■ Extract provided
┏━━

Safe Harbor Statement Pursuant to the Securities Litigation Reform Act of 1995
This Form 8-K contains forward-looking statements which are subject to
risks and uncertainties. The Registrant's ability to have its common stock
traded on Nasdaq depends on the Registrant's ability to have the Nasdaq Listing
Qualifications Panel (the "Panel") reconsider its decision to delist the
Registrant's common stock, which was based on the delay in the filing of the
Registrant's financial statements. The Registrant also has the right to appeal
the Panel's decision to the Nasdaq Listing and Hearing Review Council. There is
no assurance that the Panel's decision will be reversed upon reconsideration or
through the appeal. Other risks and uncertainties include, but are not limited
to, analysis of the service contracts for the purpose of computing the amount of
any revenue which must be deferred, the number of prior period financial results
which may have to be restated, the continuation of current levels of business
activity, the impact of competitive products, product demand and market
acceptance risks, reliance on key strategic alliances, fluctuations in operating
results and other risks detailed from time to time in the Registrant's filings
with the Securities and Exchange Commission. These risks could cause the
Registrant's actual results for the current fiscal year and beyond to differ
materially from those expressed in any forward - looking statements made by, or
on behalf of, the Registrant.
SIGNATURES
Pursuant to the requirements of the Securities Exchange Act of 1934, the
Registrant has duly caused this report to be signed on its behalf by the
undersigned hereunto duly authorized.

┗━━

■ Task requirements
#1 Decide whether each statement agrees with the safe harbor statement. Reply yes or no for each, and quote the exact words that settle it.
(a) The Panel's decision to delist the common stock was based on a delay in filing financial statements.
(b) The Registrant has no right to appeal the Panel's decision.
(c) Reversal of the Panel's decision is assured if it is reconsidered.
#2 According to the safe harbor statement, to which body can the Registrant appeal the Panel's decision?

■ Source data
┏━━

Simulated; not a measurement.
{"series": "Ions by the loss of H from GeH₄₋ₙClₙ, in the gas", "what_changes": "the number of H ligands that Cl replaces, n", "about": "These values are gathered from the members' own records, and the series may have further members that aren't given here. A pair of members is compared in the methods that have both. The methods disagree on it if two put it in opposite orders, each by more than any stated margin, and it's otherwise too close to tell if one is within that margin. Signs are counted likewise. A percentage is null where the mean size is within the margin. Agreement between methods doesn't show that they're right.", "quantities": [{"quantity": "the threshold at 0 K of dissociative attachment, with the electron on what is lost, in eV", "methods_and_checks": ["A threshold is the least energy that an electron has to bring for the parts at rest, with no barrier or resonance calculated, and a negative one means that the step gives out energy. Single points in PySCF, in a triple-zeta basis with diffuse functions (quadruple zeta for CCSD(T)), on ωB97X-D3(BJ) structures, with a shared spin–orbit shift and, unless the value is vertical, zero-point energy. A member may never have been made. Thresholds of attachment aren't checked against measurements."], "members": [{"member": "e⁻ + GeH4 → GeH3 + H⁻", "ωB97M-V": 2.79, "PBE0-D3(BJ)": 2.88, "r²SCAN-D4": 2.8, "B2GP-PLYP-D3(BJ)": 3.01, "CCSD(T)": 2.88}, {"member": "e⁻ + GeH3Cl → GeH2Cl + H⁻", "ωB97M-V": 2.72, "PBE0-D3(BJ)": 2.79, "r²SCAN-D4": 2.7, "B2GP-PLYP-D3(BJ)": 2.94, "CCSD(T)": 2.84}, {"member": "e⁻ + GeH2Cl2 → GeHCl2 + H⁻", "ωB97M-V": 2.61, "PBE0-D3(BJ)": 2.68, "r²SCAN-D4": 2.58, "B2GP-PLYP-D3(BJ)": 2.84, "CCSD(T)": 2.76}], "agreement": {"margin": 0.05, "all methods": {"on_each_member's_sign": {"agree": 3, "disagree": 0}, "on_each_pair's_order": {"agree": 2, "disagree": 0, "too_close_to_tell": 1}}, "PBE0-D3(BJ) against ωB97M-V": {"on_each_member's_sign": {"agree": 3, "disagree": 0}, "on_each_pair's_order": {"agree": 3, "disagree": 0}, "mean_difference": 0.0767, "mean_absolute_difference_as_percent_of_the_mean_size": 2.8, "mean_absolute_difference_in_changes_between_members_as_percent_of_their_mean_size": 11.1}, "r²SCAN-D4 against ωB97M-V": {"on_each_member's_sign": {"agree": 3, "disagree": 0}, "on_each_pair's_order": {"agree": 3, "disagree": 0}, "mean_difference": -0.0133, "mean_absolute_difference_as_percent_of_the_mean_size": 0.7, "mean_absolute_difference_in_changes_between_members_as_percent_of_their_mean_size": 22.2}, "B2GP-PLYP-D3(BJ) against ωB97M-V": {"on_each_member's_sign": {"agree": 3, "disagree": 0}, "on_each_pair's_order": {"agree": 3, "disagree": 0}, "mean_difference": 0.223, "mean_absolute_difference_as_percent_of_the_mean_size": 8.3, "mean_absolute_difference_in_changes_between_members_as_percent_of_their_mean_size": 5.6}, "CCSD(T) against ωB97M-V": {"on_each_member's_sign": {"agree": 3, "disagree": 0}, "on_each_pair's_order": {"agree": 2, "disagree": 0, "too_close_to_tell": 1}, "mean_difference": 0.12, "mean_absolute_difference_as_percent_of_the_mean_size": 4.4, "mean_absolute_difference_in_changes_between_members_as_percent_of_their_mean_size": 33.3}}}, {"quantity": "the threshold at 0 K of dissociative ionisation, in eV", "methods_and_checks": ["A threshold is the least energy that an electron has to bring for the parts at rest, with no barrier or resonance calculated, and a negative one means that the step gives out energy. Single points in PySCF, in a triple-zeta basis with diffuse functions (quadruple zeta for CCSD(T)), on ωB97X-D3(BJ) structures, with a shared spin–orbit shift and, unless the value is vertical, zero-point energy. A member may never have been made. The check that follows covers only the members that are marked as within it. On 16 measured thresholds of dissociative ionisation (of halomethanes, three hydrides and three carbonyls), ωB97M-V is off by a mean of 0.25 eV (2.1%), which passes the limit of 3% that was set beforehand, as do its trends."], "members": [{"member": "e⁻ + GeH4 → GeH3⁺ + H + 2 e⁻", "ωB97M-V": 11.45, "PBE0-D3(BJ)": 11.47, "r²SCAN-D4": 11.63, "B2GP-PLYP-D3(BJ)": 11.42, "CCSD(T)": 11.58}, {"member": "e⁻ + GeH3Cl → GeH2Cl⁺ + H + 2 e⁻", "ωB97M-V": 11.42, "PBE0-D3(BJ)": 11.39, "r²SCAN-D4": 11.49, "B2GP-PLYP-D3(BJ)": 11.39, "CCSD(T)": 11.53}, {"member": "e⁻ + GeH2Cl2 → GeHCl2⁺ + H + 2 e⁻", "ωB97M-V": 11.54, "PBE0-D3(BJ)": 11.48, "r²SCAN-D4": 11.54, "B2GP-PLYP-D3(BJ)": 11.5, "CCSD(T)": 11.62}], "agreement": {"margin": 0.05, "all methods": {"on_each_member's_sign": {"agree": 3, "disagree": 0}, "on_each_pair's_order": {"agree": 0, "disagree": 1, "too_close_to_tell": 2}}, "PBE0-D3(BJ) against ωB97M-V": {"on_each_member's_sign": {"agree": 3, "disagree": 0}, "on_each_pair's_order": {"agree": 1, "disagree": 0, "too_close_to_tell": 2}, "mean_difference": -0.0233, "mean_absolute_difference_as_percent_of_the_mean_size": 0.3, "mean_absolute_difference_in_changes_between_members_as_percent_of_their_mean_size": 66.7}, "r²SCAN-D4 against ωB97M-V": {"on_each_member's_sign": {"agree": 3, "disagree": 0}, "on_each_pair's_order": {"agree": 0, "disagree": 1, "too_close_to_tell": 2}, "mean_difference": 0.0833, "mean_absolute_difference_as_percent_of_the_mean_size": 0.7, "mean_absolute_difference_in_changes_between_members_as_percent_of_their_mean_size": 150.0}, "B2GP-PLYP-D3(BJ) against ωB97M-V": {"on_each_member's_sign": {"agree": 3, "disagree": 0}, "on_each_pair's_order": {"agree": 2, "disagree": 0, "too_close_to_tell": 1}, "mean_difference": -0.0333, "mean_absolute_difference_as_percent_of_the_mean_size": 0.3, "mean_absolute_difference_in_changes_between_members_as_percent_of_their_mean_size": 8.3}, "CCSD(T) against ωB97M-V": {"on_each_member's_sign": {"agree": 3, "disagree": 0}, "on_each_pair's_order": {"agree": 1, "disagree": 0, "too_close_to_tell": 2}, "mean_difference": 0.107, "mean_absolute_difference_as_percent_of_the_mean_size": 0.9, "mean_absolute_difference_in_changes_between_members_as_percent_of_their_mean_size": 41.7}}}, {"quantity": "the threshold at 0 K of dissociative attachment, with the electron on what remains, in eV", "methods_and_checks": ["A threshold is the least energy that an electron has to bring for the parts at rest, with no barrier or resonance calculated, and a negative one means that the step gives out energy. Single points in PySCF, in a triple-zeta basis with diffuse functions (quadruple zeta for CCSD(T)), on ωB97X-D3(BJ) structures, with a shared spin–orbit shift and, unless the value is vertical, zero-point energy. A member may never have been made. Thresholds of attachment aren't checked against measurements."], "members": [{"member": "e⁻ + GeH4 → GeH3⁻ + H", "ωB97M-V": 1.92, "PBE0-D3(BJ)": 1.88, "r²SCAN-D4": 1.9, "B2GP-PLYP-D3(BJ)": 2.0, "CCSD(T)": 2.0}, {"member": "e⁻ + GeH3Cl → GeH2Cl⁻ + H", "ωB97M-V": 1.14, "PBE0-D3(BJ)": 1.14, "r²SCAN-D4": 1.15, "B2GP-PLYP-D3(BJ)": 1.21, "CCSD(T)": 1.24}, {"member": "e⁻ + GeH2Cl2 → GeHCl2⁻ + H", "ωB97M-V": 0.33, "PBE0-D3(BJ)": 0.34, "r²SCAN-D4": 0.36, "B2GP-PLYP-D3(BJ)": 0.38, "CCSD(T)": 0.45}], "agreement": {"margin": 0.05, "all methods": {"on_each_member's_sign": {"agree": 3, "disagree": 0}, "on_each_pair's_order": {"agree": 3, "disagree": 0}}, "PBE0-D3(BJ) against ωB97M-V": {"on_each_member's_sign": {"agree": 3, "disagree": 0}, "on_each_pair's_order": {"agree": 3, "disagree": 0}, "mean_difference": -0.01, "mean_absolute_difference_as_percent_of_the_mean_size": 1.5, "mean_absolute_difference_in_changes_between_members_as_percent_of_their_mean_size": 3.1}, "r²SCAN-D4 against ωB97M-V": {"on_each_member's_sign": {"agree": 3, "disagree": 0}, "on_each_pair's_order": {"agree": 3, "disagree": 0}, "mean_difference": 0.00667, "mean_absolute_difference_as_percent_of_the_mean_size": 1.8, "mean_absolute_difference_in_changes_between_members_as_percent_of_their_mean_size": 3.1}, "B2GP-PLYP-D3(BJ) against ωB97M-V": {"on_each_member's_sign": {"agree": 3, "disagree": 0}, "on_each_pair's_order": {"agree": 3, "disagree": 0}, "mean_difference": 0.0667, "mean_absolute_difference_as_percent_of_the_mean_size": 5.9, "mean_absolute_difference_in_changes_between_members_as_percent_of_their_mean_size": 1.9}, "CCSD(T) against ωB97M-V": {"on_each_member's_sign": {"agree": 3, "disagree": 0}, "on_each_pair's_order": {"agree": 3, "disagree": 0}, "mean_difference": 0.1, "mean_absolute_difference_as_percent_of_the_mean_size": 8.8, "mean_absolute_difference_in_changes_between_members_as_percent_of_their_mean_size": 2.5}}}]}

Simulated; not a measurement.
{"title": "CCl₄ breaking its C–Cl bond, on bare TiN(100)", "sort": "an etchant's dissociation", "process": "chemical etching, by neutral molecules or atoms in a vacuum, with no ions, light or solvent", "equation": "the surface + CCl₄(g) → CCl₃ (on 2 Ti) + Cl (on 1 Ti), where the CCl₃ is held only through its Cl, with no bond from its C to the surface", "notation": "A star marks an atom that is bound to the rest of the solid, a dot a dangling bond, and (g) one molecule or atom in the gas.", "surface": "bare TiN(100).", "molecules": ["CCl₄, carbon tetrachloride"], "series": [{"series": "A molecule breaks one of its bonds on a bare surface (the surface: bare TiN(100))", "what_changes": "the etchant", "here": "CCl₄"}, {"series": "A molecule breaks one of its bonds on a bare surface (the etchant: CCl₄)", "what_changes": "the surface and its site", "here": "bare TiN(100)"}], "method": {"slab": "The slab was cut from the bulk crystal, with 4 atomic layers. The lowest 2 are held at the bulk's places. For this record DFT relaxed all but the 52 held atoms of the slab's 104 (Ti₅₂N₅₂), in a periodic cell of 10.77 by 10.77 Å at 90° (1.16 nm²) that is 25 Å high.", "dft": "Plane-wave PAW DFT, with a cutoff of 510 eV (around which the plane waves fade out), a 3×3 mesh of k-points centred on Γ, Gaussian smearing of 0.2 eV and a dipole correction. Each gas is one molecule in a box, at the same cutoff. Structures were converged on r²SCAN+rVV10's own forces, to 0.03 eV/Å unless a doubt says otherwise, by our optimiser, in which a learned potential only chooses the next point. Each energy is then a single point with a search for lower electronic states, magnetic ones included. The values in rev-vdW-DF2 and RPBE are such single points on r²SCAN+rVV10's structures, and not those methods' own minima or saddles. RPBE has no dispersion term, so can put a state that dispersion binds, as it does a large adsorbed molecule, far too high.", "search": "Paths were searched with the potential PET-MAD (PET-MAD-S 1.6, learned from r²SCAN without spin), with D3(BJ) added. From 3 choices of reacting atoms it relaxed 107 poses with the bonds half made, tried to climb from 13 of them to saddles, and drove the bonds from 10 other starts, and found 11 paths, repeats included. The choices were of these sorts: with only Cl drawn to Ti; with Cl drawn to Ti and C to N; with Cl drawn to Ti and C to Ti. One of the lowest paths was then tried in DFT. A lower path, or another reaction altogether, may exist. Any barrier between the gas and the path's start wasn't searched for in DFT. Beside those counts, a second search from 30 new starts, with another learned potential, offered DFT no further path.", "zero_point_terms": "They are harmonic, from the vibrations of 11 atoms at and around the reacting bonds, with all the others held."}, "known_errors": ["This sort of step hasn't been checked against measurements. Where 19 saddles from the same search were set against experiments, mostly for small molecules on silicon and metals, r²SCAN+rVV10's energy from the gas was off by 0.38 eV on average (76% of their mean size), and too low in 18. In a related check of 14 measured bonds of H, O, Cl and I atoms to metals, r²SCAN+rVV10 overbound by a mean 12% (28% in the four with a halogen), where RPBE erred by 5%.", "In a random 32 steps with a whole barrier, a harder search from another seed moved that by a mean 0.02 eV (2%), and lowered no highest saddle by over 0.05 eV. Of eight with a partial or stray path, it lowered one by 1.05 eV (75% of those barriers' mean). Of 11 with no barrier, it gave a saddle in one. Of 127 steps that were searched with several choices of relay for the proton, which can't change the reaction energy, missed lower forms made that differ by over 0.1 eV (15% of its mean size) in seven, and by over 0.4 eV in two.", "Energies are electronic ones, extrapolated to no smearing, with no zero-point, thermal or entropy terms and no spin–orbit coupling. They hold for this slab and coverage, and the slab's size wasn't varied for this case.", "In tests on other adsorbates, a slab of six layers bound them less strongly than this one, by a mean 0.09 eV in r²SCAN+rVV10 (1 to 11%)."], "doubts": ["Some of these results are doubtful; see the notes after them."], "reacting_bonds": {"mechanism_searched": "One C–Cl bond parts. The halves were drawn towards open atoms of the surface, but are free to end anywhere, or to part further.", "site_and_mechanism": "with only Cl drawn to Ti", "bonds_to_break": ["Cl106–C105"], "pairs_that_the_search_drew_together": ["Ti79–Cl106"]}, "outcome": "No barrier was found along this path. DFT followed it downhill to the reacted state. It starts 0.33 eV below the reactants apart, with the gas's nearest atom 3.6 Å from one of the surface's. A form with the CCl₃ bound through its central atom wasn't calculated, and probably lies well below this product.", "values": [{"quantity": "barrier from the path's start to its end", "definition": "No saddle was found, in r²SCAN+rVV10. The other methods didn't test that.", "eV": {"r²SCAN+rVV10": 0.0}}, {"quantity": "reaction energy", "definition": "The energy of the path's end less that of the reactants apart. It's negative where the step releases energy. The product is the minimum in which this path ends, and may not be the lowest.", "eV": {"r²SCAN+rVV10": -2.96, "rev-vdW-DF2": -2.4, "RPBE": -1.44}, "agreement": "The slab's 2 methods with dispersion agree on the sign, and span 0.56 eV, or 19% of r²SCAN+rVV10's value. RPBE, without dispersion, has the same sign as r²SCAN+rVV10.", "zero_point_term_to_add_eV": {"r²SCAN+rVV10": -0.04}}], "states": {"about": "All of these are r²SCAN+rVV10's, unless a key names another method. An atom's number is its place in the cell, and a bonded neighbour is any atom within about 1.3 times the sum of the covalent radii, which at a saddle can be a mere contact. Energies count from the surface before the step, with any arriving gas far away. Where a molecule has no bound empty level, its LUMO is a state of its box. A d band's centre is taken from 10 eV below the Fermi level to 5 eV above. The dipole is the whole cell's, and is positive where its positive end is on top.", "in_order": [{"state": "the surface before the step", "is": "a minimum", "bonded_neighbours_Å": {"Ti79": "N66 2.00, N104 2.12, N101 2.12, N92 2.12, N102 2.12"}, "bader_charges_e": {"Ti79": 1.84}, "work_function_eV": 2.79, "d_band_centres_from_the_fermi_level_eV": {"Ti79": 0.6}, "dipole_e_Å": -0.14}, {"state": "the arriving gas", "is": "a molecule of CCl₄", "lengths_Å": {"Cl106–C105": 1.77}, "bonded_neighbours_Å": {"C105": "Cl107 1.77, Cl108 1.77, Cl106 1.77, Cl109 1.77", "Cl106": "C105 1.77"}, "bader_charges_e": {"C105": 0.54, "Cl106": -0.13}, "homo_lumo_gap_eV": {"r²SCAN+rVV10": 5.31}}, {"state": "the path's start", "is": "no minimum, but the point from which DFT's free relaxation began, as the potential's search placed it", "energy_eV": -0.33, "lengths_Å": {"Cl106–C105": 1.8, "Ti79–Cl106": 3.92}}, {"state": "the path's end", "is": "a minimum", "energy_eV": -2.96, "lengths_Å": {"Cl106–C105": 3.12, "Ti79–Cl106": 3.79}, "bonded_neighbours_Å": {"Ti79": "N66 2.00, N101 2.10, N104 2.11, N92 2.12, N102 2.12", "C105": "Cl109 1.75, Cl107 2.03, Cl108 2.04", "Cl106": "Ti91 2.32"}, "bader_charges_e": {"Ti79": 1.87, "C105": 0.26, "Cl106": -0.65, "sum over the atoms from the gas": -1.43}, "work_function_eV": 4.47, "dipole_e_Å": -1.24, "other_bonds_since_the_reactants": "Ti87–Cl107, Ti88–Cl108 and Ti91–Cl106 formed"}]}, "structures": {"about": "Positions in Å of the reacting groups and the atoms that hold them, with the vacuum along +z. The minima and saddles are r²SCAN+rVV10's. The slab is periodic in its plane, so two bonded atoms may be printed a cell apart.", "the path's start": "N66 9.11 8.28 10.25; Ti79 9.11 8.28 12.25; Ti87 3.31 4.97 12.24; Ti88 4.97 7.46 12.24; Ti91 7.46 5.80 12.25; N92 11.19 8.70 12.39; N101 7.04 7.87 12.39; N102 8.70 10.36 12.39; N104 9.53 6.21 12.40; C105 7.44 7.01 17.18; Cl106 8.61 6.77 15.83; Cl107 6.55 5.50 17.46; Cl108 6.30 8.30 16.73; Cl109 8.31 7.47 18.66", "the path's end": "N66 9.11 8.28 10.24; Ti79 9.12 8.28 12.24; Ti87 3.29 4.96 12.34; Ti88 4.98 7.44 12.36; Ti91 7.48 5.80 12.49; N92 11.19 8.70 12.38; N101 7.05 7.88 12.34; N102 8.70 10.36 12.38; N104 9.56 6.22 12.29; C105 4.83 5.52 15.43; Cl106 7.87 5.76 14.78; Cl107 2.95 5.01 14.85; Cl108 4.83 7.48 14.86; Cl109 4.71 5.61 17.17"}, "notes_on_the_results": {"doubts": ["The program warned of the electronic state or energy of the path's start (density in vacuum)."]}, "run_times": ["search for the step's paths with the learned potential PET-MAD and D3(BJ) (109 atoms): 1,673 s on 16 vCPUs (AMD EPYC).", "starts for a second search with the learned potential PET-MAD and D3(BJ) (109 atoms): 339 s on 8 vCPUs (AMD EPYC).", "searches for saddles and their ends with a learned potential, and not DFT (109 atoms): 15 s on one shared H100.", "r²SCAN+rVV10 relaxation, with the learned potential PET-MAD choosing the steps, 3 runs (104 to 109 atoms): 266 to 1,533 s each on 16 vCPUs (AMD EPYC, AMD EPYC 9755, Intel Xeon).", "r²SCAN+rVV10 single point, with a search for lower electronic states, 5 runs (104 to 109 atoms): 682 to 3,817 s each on 16 vCPUs (AMD EPYC, Intel Xeon).", "r²SCAN+rVV10 relaxation of a molecule in the DFT code, with the learned potential PET-MAD choosing the steps (5 atoms): 13 s on 8 vCPUs (AMD EPYC).", "r²SCAN+rVV10 single point of a molecule in the DFT code, with a search for lower electronic states (5 atoms): 16 s on 8 vCPUs (AMD EPYC).", "r²SCAN+rVV10 search for saddles and their ends in the DFT code, with the learned potential PET-MAD choosing the steps (109 atoms): 1,107 s on 16 vCPUs (Intel Xeon).", "rev-vdW-DF2 single point of a molecule in the DFT code, with a search for lower electronic states (5 atoms): 15 s on 8 vCPUs (AMD EPYC).", "RPBE single point of a molecule in the DFT code, with a search for lower electronic states (5 atoms): 16 s on 8 vCPUs (Intel Xeon).", "rev-vdW-DF2 single point, with a search for lower electronic states, 2 runs (104 to 109 atoms): 516 to 645 s each on 16 vCPUs (AMD EPYC).", "RPBE single point, with a search for lower electronic states, 2 runs (104 to 109 atoms): 537 to 1,055 s each on 16 vCPUs (Intel Xeon).", "r²SCAN+rVV10 force constants by finite differences in the DFT code, 2 runs (104 to 109 atoms): 1,689 to 4,130 s each on 16 vCPUs (Intel Xeon).", "r²SCAN+rVV10 force constants by finite differences in the DFT code (5 atoms): 65 s on 8 vCPUs (AMD EPYC)."]}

┗━━

■ Answers to the exercise
#1
(a) Yes: "which was based on the delay in the filing of the Registrant's financial statements"
(b) No: "The Registrant also has the right to appeal the Panel's decision"
(c) No: "There is no assurance that the Panel's decision will be reversed upon reconsideration"

#2 The Nasdaq Listing and Hearing Review Council.